Thursday, February 12, 2009

Foundationalism and Games

I understood (I think) most of what Elgin was saying about fundamentalism, but I had an issue with one of her points. She describes that we need to prevent infinite regress in our claims by not letting them extrapolate out too far, but I think in doing so, we're still back where we started with perfect procedural epistemology. It's true that at some point, which is also hard to determine, a truth cannot be used as evidence to justify claims that go on and on. However, determining where these end and which are justified seems so vague that I don't know where we would be able to start building. Making claims based on evidence isn't a terrible way to go about collecting truth, but that leads more toward imperfect epistemology. If we were able to determine the truth that humans have canine teeth, we could infer a few things. We could say that our teeth evolutionarily are like other animals that ate meat, so therefore, humans can also eat meat. For the most part, this is the case. But we can also use that evidence to say that humans have canine teeth, but since we also have molars, our canine teeth have evolved to simply tear at plant material. Some vegan extremists might like this idea, but evolution points to the first claim. However, unless examples are constructed to have an obvious answer, determining which claims are true and which aren't seems like an impossible task.
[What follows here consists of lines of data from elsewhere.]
Simulation summary

LDA run on LaFe3Si2 (P6/mmm), spins alternating (0001) planes finished: net magnetic moment = 0.00 μB per atom
PBE run on rhombohedral FeCoSi4 (R-3m), -1.2% strain applied along the [1-100] axis finished: density of states within about 0.2 eV of the Fermi level = 0.590 states/eV per atom
rev-vdW-DF2 run on monoclinic W2SSe2Te (Cm) finished: volume = 21.3 Å³ per atom
SCAN run on trigonal Ga3Al3N5P (P3m1) finished: density of states within about 0.4 eV of the Fermi level = 0.043 states/eV per atom
PBE run on monoclinic Ga3AlP2As2 (Cm), +0.75% strain applied along the [001] axis (remark: doubtful) finished: static dielectric constant = 13.7
PET-MAD-S 1.6+D3(BJ) (machine-learned potential) run on trigonal CsAu3PCl (P3m1) (remark: doubtful: it relaxed to a cell whose proportions differ from the given one's by over 8%) finished: lowest optical phonon at the zone centre (negative if imaginary) = 32.41 cm⁻¹
PET-MAD-S 1.6+D3(BJ) (machine-learned potential) run on orthorhombic In5P2As3 (Imm2) finished: volume = 26.9 Å³ per atom
PET-OMat-S (machine-learned potential) run on monoclinic GeSi3 (P21/m), P = 4.5 GPa finished: volume = 20.1 Å³ per atom
PBE run on cubic lutetium monosulfide (LuS) (F-43m) finished: density = 6.476 g/cm³, mean distance to the nearest neighbour = 2.583 Å, lattice constant a = 5.966 Å, shortest distance from Lu to another atom = 2.583 Å
PBEsol run on hexagonal tungstic oxide (P6/mmm), +0.8% strain applied along the [0001] axis finished: energy relative to the unstrained cell = 1.601 meV/atom, uniaxial stress, positive in tension = 4.536 GPa
PBE run on hexagonal Ti3Co3GeSi2 (P-62m), under biaxial strain of -0.8% in the (0001) plane finished: strain normal to the (0001) plane = 0.772 %
r2SCAN run on fcc gold finished: density of states within about 0.2 eV of the Fermi level = 0.271 states/eV per atom, mean Fermi velocity = 14.22 10⁵ m/s, shear modulus (Hill average) = 18.80 GPa, Young's modulus (Hill average) = 54.21 GPa, elastic constant C11 = 170.7 GPa, elastic constant C12 = 148.3 GPa [experiment: shear modulus 28 GPa (fcc, polycrystal), Young's modulus 79 GPa (fcc), C11 192.9 GPa (fcc, single crystal, 298 K), C12 162 GPa (cubic, 298 K)]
First-principles data

a-InGaZnO₄ (cooling rate 3 K/ps), Ga atom (bonded to 4 O; 3.68 Å from the defect) at an O vacancy holding two H (charge 0; as two H on metals; the missing O was bonded to 2 In, 1 Ga and 1 Zn; nearest metals Ga at 1.7 Å, Zn at 2.0 Å, In at 2.2 Å, In at 2.6 Å and Zn at 3.3 Å); r2SCAN (remark: such values missed their lab check; a learned potential made the glass); quadrupole coupling C_Q of ⁷¹Ga -17.9 MHz; field-gradient asymmetry η 0.19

Computed values

With DFT (r2SCAN), we obtain for Si diffusion along the Σ5 (310)[001] symmetric tilt grain boundary in bcc Mo (remark: this method missed its lab check) a segregation energy, E_seg, with respect to the most stable bulk site in Mo (negative for attraction) of -0.58 eV.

Computed values

When TlCo$_2$Tb$_2$ (Cmmm, no. 65) is calculated with r2SCAN+DMFT at 600 K with a fixed double counting (remark: 4f levels left out), the visible light transmittance of a 10 nm metal film (DMFT) is 25 %, the paramagnetic gap from the DMFT optics calculation is 0.0 eV, the conductivity spectral weight from 0 to 0.5 eV in DMFT, normalised to its band-theory value is 103 %, the optical absorption coefficient α at λ = 5000 nm (DMFT) is 31.2 per μm, the DMFT reflectance at 5000 nm is 86 % and the solar-weighted absorptance of a smooth, flat surface from dynamical mean-field theory is 39.4 %. When ZnLu$_2$Se$_4$ (Fd$\bar{3}$m, no. 227) is calculated with r²SCAN, the κ$_L$ along a at room temperature (BTE, r2SCAN) is 4.19 W/(m K), the BTE-calculated b-direction phonon thermal conductivity κ$_{ph}$ at room temperature in r2SCAN is 4.19 W/(m K), the lattice thermal conductivity along the c axis at room temperature (BTE, r2SCAN) is 4.19 W/(m K), the phonon MFP at 50% of cumulative κ$_L$ at room temperature from the Boltzmann transport equation with r2SCAN is 114.4 nm, the mean κ$_{lat}$ at room temperature with no phonon–isotope scattering (r2SCAN phonon BTE) is 4.23 W/(m K) and the four-phonon scattering rate of heat-carrying phonons normalized to their total rate at room temperature (Boltzmann equation, r2SCAN functional) is 7.7 %. When BaBS$_3$ (P2$_1$/c, no. 14) is calculated with r2SCAN, from the elastic constants, the v$_L$ (polycrystal) is 3.36 km/s, the polycrystalline transverse sound velocity is 1.64 km/s and the elastic Debye temperature is 170 K. When a Ru$_6$Zr$_5$Mg(121) slab (Immm, no. 71) is calculated with r²SCAN, the E$_{surf}$ is 2.47 J/m². We ran G0W0 with spin-orbit coupling on β-NaFeO2-type lithium indium diselenide and found that its computed E$_g$ is 3.05 eV. Experimentally, it has a band gap of 2.86 eV (orthorhombic, direct). We ran Ziman's formula (on r2SCAN's electron-phonon coupling, with PBEsol's spin-orbit correction) on NiTh$_2$Si$_3$ (P$\bar{6}$m2, no. 187) and found that its relative increase in electron-phonon resistivity with temperature at room temperature in r²SCAN (spin-orbit correction included, if any) is 0.392 % per K. We ran r2SCAN+rVV10 on NbTiBiO$_6$ (Pna2$_1$, no. 33) and found that its K$_0$ is 156 GPa. We ran r2SCAN+U on V$_4$NiCuO$_{12}$ (C2, no. 5) and found that its average volume per atom is 13.1 Å3/atom. When SrBiO3 (R3) is calculated with r2SCAN, without spin-orbit coupling, over all directions, the electron effective mass is 3.69 m₀. When Zr$_5$ScN$_6$ (C2/m, no. 12) is calculated with r²SCAN, the average volume per atom is 11.9 Å3/atom. We ran r²SCAN on an ordered CuTe$_{0.5}$S$_{0.5}$(103) slab (P$\bar{4}$m2, no. 115) and found that its E$_{surf}$ is 0.40 J/m². We ran r²SCAN on Ti5Ge2C3 (R-3m) (spin-orbit: if heavy) and found that its r2SCAN resistivity of a square wire of width 8 nm at room temperature, including any spin-orbit correction is 26.1 uOhm cm.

Although I liked the analogy of the game that Elgin uses throughout the beginning of the 3rd chapter, I was disheartened by one part of the analogy. Elgin describes one of the aspects of the game as playing to determine who is the better player of the game, not who is the better person. This is, of course, the reason we decide that "may the better person win" before we play a game, with the hope that the one with the most skill and abilities comes out on top. However, this isn't always the case, and sometimes we get a ball that takes a bad hop or keep getting lousy hands. If this is the case, we hope winners and losers will come out in the wash, but saying this seems to be a problem with the procedure if applied to truth. Elgin explained in chapter 2 that it is often the one who has the most convincing argument who wins, not the one who is defending the actual truth. In this case, the analogy seems to contradict her earlier statement (although it is possible that the analogy just works in most cases.)

1 comment:

  1. If you want to work through Chapt 2 together, I'm more than happy to do this, but let's do it outside of class. Okay?